Asian stocks rose broadly on Tuesday as another round of U.S.-China trade talks got underway in Beijing and U.S. congressional negotiators reached an agreement in principle to fund the government and avoid another shutdown ahead of a Friday midnight deadline.
Chinese shares extended gains for the fourth straight session as Beijing vowed policy support for the healthcare sector.
The benchmark Shanghai Composite index rose 18 points or 0.68 percent to end at 2,671.89 while Hong Kong’s Hang Seng index closed marginally higher at 28,171.33.
Japanese shares led regional gains as markets reopened after being closed for the National Foundation Day holiday on Monday.
The Nikkei average jumped 531.04 points or 2.61 percent to 20,864.21 while the broader Topix index closed higher by 33.20 points or 2.16 percent at 1,572.60.

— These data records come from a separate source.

Formula, Symmetry, System, Theory, Remark, Result
HfFeCo2, No. 123, (201)-oriented surface, an ML model of the study of adsorption in HSE06 (starting from r2SCAN's structures), -, ΔE_H* (HSE06) -0.9 eV
melt-quenched amorphous Se47Sb41S12, -, -, ML-r2SCAN with HSE06's shift, a learned potential made the glass; this method failed a lab check, estimated Tauc band gap 1.4 eV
Learned estimates of DFT results for materials that may not exist

| compound | space group | theory | electron effective mass [electron masses] |
|---|---|---|---|
| ZnGd4As2NCl7 | R-3m, no. 166 | ML-r²SCAN | 2.13 |
| C4H12AgCsN2O8Se4 | C2/c | ML-r2SCAN+rVV10 | 2.46 |
| HgCs2SiTe4 | I-42m, no. 121 | ML-r²SCAN | 0.40 |
| Bi2CaBa3O9 | Immm, no. 71 | ML-r²SCAN | 0.41 |
| V3RhO9 | C2/c, no. 15 | ML-r²SCAN | 1.54 |
| Ta2Pa2Na2O11 | C2/c, no. 15 | ML-HSE06 with spin-orbit coupling where it matters | 13.0 |
| CuRb2F4 | Cmce, no. 64 | ML-r²SCAN | 8.1 |
| Ga2Al3Fr9F22 | Cc, no. 9 | ML-r²SCAN | 0.69 |
| Ti3GaO8 | P-1, no. 2 | ML-r2SCAN+U | 6.0 |
| C18H18N8Pd | P-1, no. 2 | ML-r2SCAN+rVV10 | 6.6 |
| Sn3Ra4O10 | I4/mmm, no. 139 | ML-r²SCAN | 0.261 |
| CrYSiO5 | C2/c, no. 15 | ML-r²SCAN | 2.57 |
| C2H8ClN5O | P-1, no. 2 | ML-r2SCAN+rVV10 | 4.9 |
| BiNiMgLi3O6 | P2_1/c, no. 14 | ML-r2SCAN+U | 0.61 |
| GaCaNd3S7 | Pbcm, no. 57 | ML-r²SCAN | 0.76 |
| MgOHBr | P-3m1, no. 164 | ML-r2SCAN+rVV10 | 0.35 |
| Ni12Sr16KC18N3 | Cc, no. 9 | ML-r²SCAN | 1.70 |
| KHS3 | Pmn2_1, no. 31 | ML-r2SCAN+rVV10 | 1.04 |
| K2Te2 | P6_3/mmc, no. 194 | ML-r2SCAN+rVV10 | 0.34 |
| AlMgF5 | P2_1/c, no. 14 | ML-r²SCAN | 0.56 |
| MgK2SrF6 | P2_1/c, no. 14 | ML-r²SCAN | 0.54 |
| Pb2FeC6N6 | P-3, no. 147 | ML-r2SCAN+rVV10 | 1.87 |
| BaZr(PO4)2 | P-3m1 | ML-r²SCAN | 0.99 |
| MnSb2O4 | P4_2/mbc, no. 135 | ML-r²SCAN | 0.98 |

crystal	space group	functional	static permittivity
TiTeF₈	I4̄, No. 82	ML-DFT-r2SCAN	14.9
LiCdZrTaO₆	Pc, No. 7	ML-DFT-HSE06	46.4
Sr₂HgO₂I₂	C2/m, No. 12	ML-HSEsol	9.9
Rb5ErO4	Pmmn	ML-DFT-r2SCAN	8.2
ScS₂	C2/m, No. 12	ML-r²SCAN and r²SCAN+rVV10	14.0
ordered Cd₀.₅Zn₀.₅S	R3m, No. 160	ML-r²SCAN and r²SCAN+rVV10	8.8
Li2VSiO5	P-1	ML-DFT-r2SCAN	15.9
Mg6Ti3SnO11	C2/m	ML-r²SCAN+U, with HSE06's ε∞	18.8
Gd₅Y₃Cu₂O₁₃	Pnma, No. 62	ML-DFT-r2SCAN	15.9
Gd₄Y₂Cu₃O₁₂	I4/mmm, No. 139	ML-r²SCAN and HSE06	20.9
Li₂MgHgP₂	I4̄2d, No. 122	ML-r²SCAN and r²SCAN+rVV10	17.8
Cu₄B₄TeS₇	P2, No. 3	ML-DFT-HSE06	8.7
CsLaTe₂	R3̄m, No. 166	ML-DFT-r2SCAN	12.2
Sr₂Ca₃Mn₄V₄O₁₄F₁₄	C2/m, No. 12	ML-r²SCAN+U and HSE06	13.7
ordered Hf₀.₈₇₅Zr₀.₁₂₅O₂	P1̄, No. 2	ML-DFT-HSE06	17.5
FeMoO₄Cl	C2/m, No. 12	ML-r²SCAN and HSE06	10.3
LiNiRuO₄	Imma, No. 74	ML-DFT-HSE06	13.0
Y₂Lu₂S₅O₅	Pbcn, No. 60	ML-DFT-r2SCAN	14.0
AgGaTeS	Pmn2₁, No. 31	ML-r²SCAN and r²SCAN+rVV10	10.7
BaCaCeO₄	C2/c, No. 15	ML-DFT-r2SCAN	22.5
SrMg₂Hf₂O₇	I4/mmm, No. 139	ML-DFT-r2SCAN	46.5
PuGeF₇	P2₁2₁2₁, No. 19	ML-r²SCAN+U and HSE06	7.1
LiGdRhSb	F4̄3m, No. 216	ML-DFT-r2SCAN	31.3
CaSe₂O₇	P1̄, No. 2	ML-DFT-r2SCAN	5.09
Ca₄Y₂BeSe₃O₈	Fdd2, No. 43	ML-DFT-r2SCAN	14.5
SrCu₂Se₂	I4₁/amd, No. 141	ML-r²SCAN and r²SCAN+rVV10	11.5
Zn₂HfO₄	Pmn2₁, No. 31	ML-DFT-r2SCAN	16.2
KBAsO₄F	Cc, No. 9	ML-DFT-r2SCAN	5.64
Ca₃NiO₄	Cmmm, No. 65	ML-r²SCAN0	15.3
perovskite ScVO₃	-	ML-r²SCAN+U and HSE06	21.7
SrCrO₃	P6₃mc, No. 186	ML-r²SCAN+U	38.1
CsDyMo₂O₈	P2/c, No. 13	ML-DFT-r2SCAN	10.0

crystal; symmetry; method; r2SCAN gap without the coupling [eV]
Ag1 F8 La1 Sr2; I4/mmm; ML-DFT-r2SCAN; 3.98
Ca3Hf8Mg9Sn4O36; P-42m; ML-DFT-r2SCAN; 4.44
Cr1 Cs4 O5; P-1; ML-DFT-r2SCAN; 1.96
Bi4 In6 Na16 O9 Se2; P63/m; ML-DFT-r2SCAN; 0.99
O9 Ru1 S3; Cc; ML-DFT-r2SCAN; 1.36
Ge4 Ra1 S3; Cmcm; ML-DFT-r2SCAN; 0.62
B2 H26 N2 O8 Si16; P1; ML-DFT-r2SCAN; 3.21
Ca1 Lu1 O1 P1; P63mc; ML-DFT-r2SCAN; 1.37
Hf1 In3 Li3 S8; R-3m; ML-DFT-r2SCAN; 1.83
As2 O3 Sb4 Se3 Sr15; P4/mmm; ML-DFT-r2SCAN; 1.15
C10H18N4O3; Cmcm; ML-DFT-r2SCAN; 2.75
N1 P1 Sr3; P21; ML-DFT-r2SCAN; 1.25
Ca2SiGeTe5; Cmc21; ML-DFT-r2SCAN; 0.63
Hg1 La4 O13 Si3; P63; ML-DFT-r2SCAN; 3.31
Cd4Sb6O19; I23; ML-DFT-r2SCAN; 1.74
Ag1 Ba1 Li1 Se1 Te2; Cmcm; ML-DFT-r2SCAN; 0.61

Estimates, from a fitted model

For each compound: ML-estimated energy gap [electron-volts]; ML-estimated static relative permittivity
TbV2EuO8 | 3.1 11.3
As4 Ru1 | 0.31 26.6
TeSb0.85Bi0.15I | 0.9 52
Al0.84Ga0.16As0.56Sb0.44 | 1.5 11.8
Co1 Li2 S8 Si3 (space group Fd-3m) | 2.4 8.9
KPr0.08Nd0.92S2 | 3.5 11.5
Cr3 Mo1 O7 (space group Cmcm) | 1.5 17.4
Cs1 Mn1 O3 Pr1 (space group Cmcm) | 2.8 16.2
Co3 Er2 Rb1 S5 | 0.9 13.2
Co1 Cr4 Se8 Zn1 | 1.0 12.3
Ge2 O13 S1 Zn6 | 4.6 9.4
Fe1 Ge4 P4 (space group P1) | 0.9 23.4
Nd2Ti0.1Zr1.9O7 | 4.5 29.9
Lu2Se3 (lutetium(III) selenide) | 2.4 13.8
SnO0.174Se0.696S0.1I0.03 | 1.0 38.3
Pb0.9Ba0.1TiO3 | 3.6 146
Hg1 Se4 Si1 Sr1 | 2.6 13.6
MnSiP2 (manganese silicon phosphide) | 1.5 14.0
KV2Cl3O13 | 2.8 7.5
VAg(PO4)2 | 2.0 10.1
Au1 K1 Pb1 S3 | 1.7 15.9
Ca2YInTe5 | 1.4 16.0
Se0.92S0.08 | 1.9 10.7
Zn0.93Mn0.07Ga2Se4 | 2.4 10.0
Cr1 Mg3 S2 Se4 | 1.3 10.8
Mg3SSe0.5Te1.5 | 3.3 7.5
Cd0.2Ga4Hg0.8Sb4Se | 0.59 16.9
Au1 Sb1 Se3 | 0.8 32.3
Br6 Cs3 Fe1 | 1.9 6.8
F3 Gd1 Na2 O6 V2 | 3.3 8.5
La0.2Ga0.8MnO3 | 2.0 19.3
LiLaSnS4 (space group Ama2) | 2.6 13.5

Crystal & Theory & Remark & n-SBH [eV] \\
\hline
cubic LaRu$_2$(111) on an orthorhombic Ag$_2$GeO$_3$(001) substrate & ML-r2SCAN+rVV10 with HSE06 band edges & this method failed a lab check & 0.0 \\
cubic Nb$_3$Sn(100) on a tetragonal InGaSb$_2$(100) [zincblende (110)] substrate & ML-r2SCAN+rVV10 with HSE06 band edges & this method failed a lab check & 0.0 \\
hexagonal AuSn(10$\bar{1}$1) on a cubic SrO(100) substrate & ML-r2SCAN+rVV10 with HSE06 band edges & this method failed a lab check & 2.3 \\
P4/mmm MnPt(101) on Cm AlGa3N4(010) [wurtzite (11-20)] & ML-r2SCAN+rVV10 with HSE06 band edges & this method failed a lab check & 1.7 \\
fcc Cu(111) on a trigonal SrZn$_2$P$_2$(0001) substrate & ML-r2SCAN+rVV10 with HSE06 band edges & this method failed a lab check & 0.6 \\
Fm-3m Ag(100) on I-42d AgAlS2(103) & ML-r2SCAN+rVV10 with HSE06 band edges & this method failed a lab check & 1.6 \\
hexagonal MoC(10$\bar{1}$0) on a monoclinic SrSiO$_3$(11$\bar{1}$) substrate & ML-r2SCAN+rVV10 with HSE06 band edges & this method failed a lab check & 2.6 \\
rutile-type RuO$_2$(101) on a tetragonal BaWO$_4$(101) substrate, coincidence cell 3 & ML-r2SCAN+rVV10 with HSE06 band edges & this method failed a lab check & 3.0 \\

Nissan Motor rose 1.9 percent before unveiling its earnings later in the day. Honda Motor gained 0.8 percent and Toyota added 2.4 percent.
Chipmaker Renesas Electronics soared 16.3 percent while Toshiba lost 5.9 percent on a Nikkei report that the conglomerate is preparing to cut its full-year profit forecast by at least half.
Australian markets eked out modest gains on optimism over Sino-U.S. trade talks. Financials led the surge after investment bank Macquarie Group reiterated its profit guidance for another record year.
The benchmark S&P/ASX 200 index rose 18.30 points or 0.30 percent to 6,079.10 while the broader All Ordinaries index ended up 20.10 points or 0.33 percent at 6,148.70.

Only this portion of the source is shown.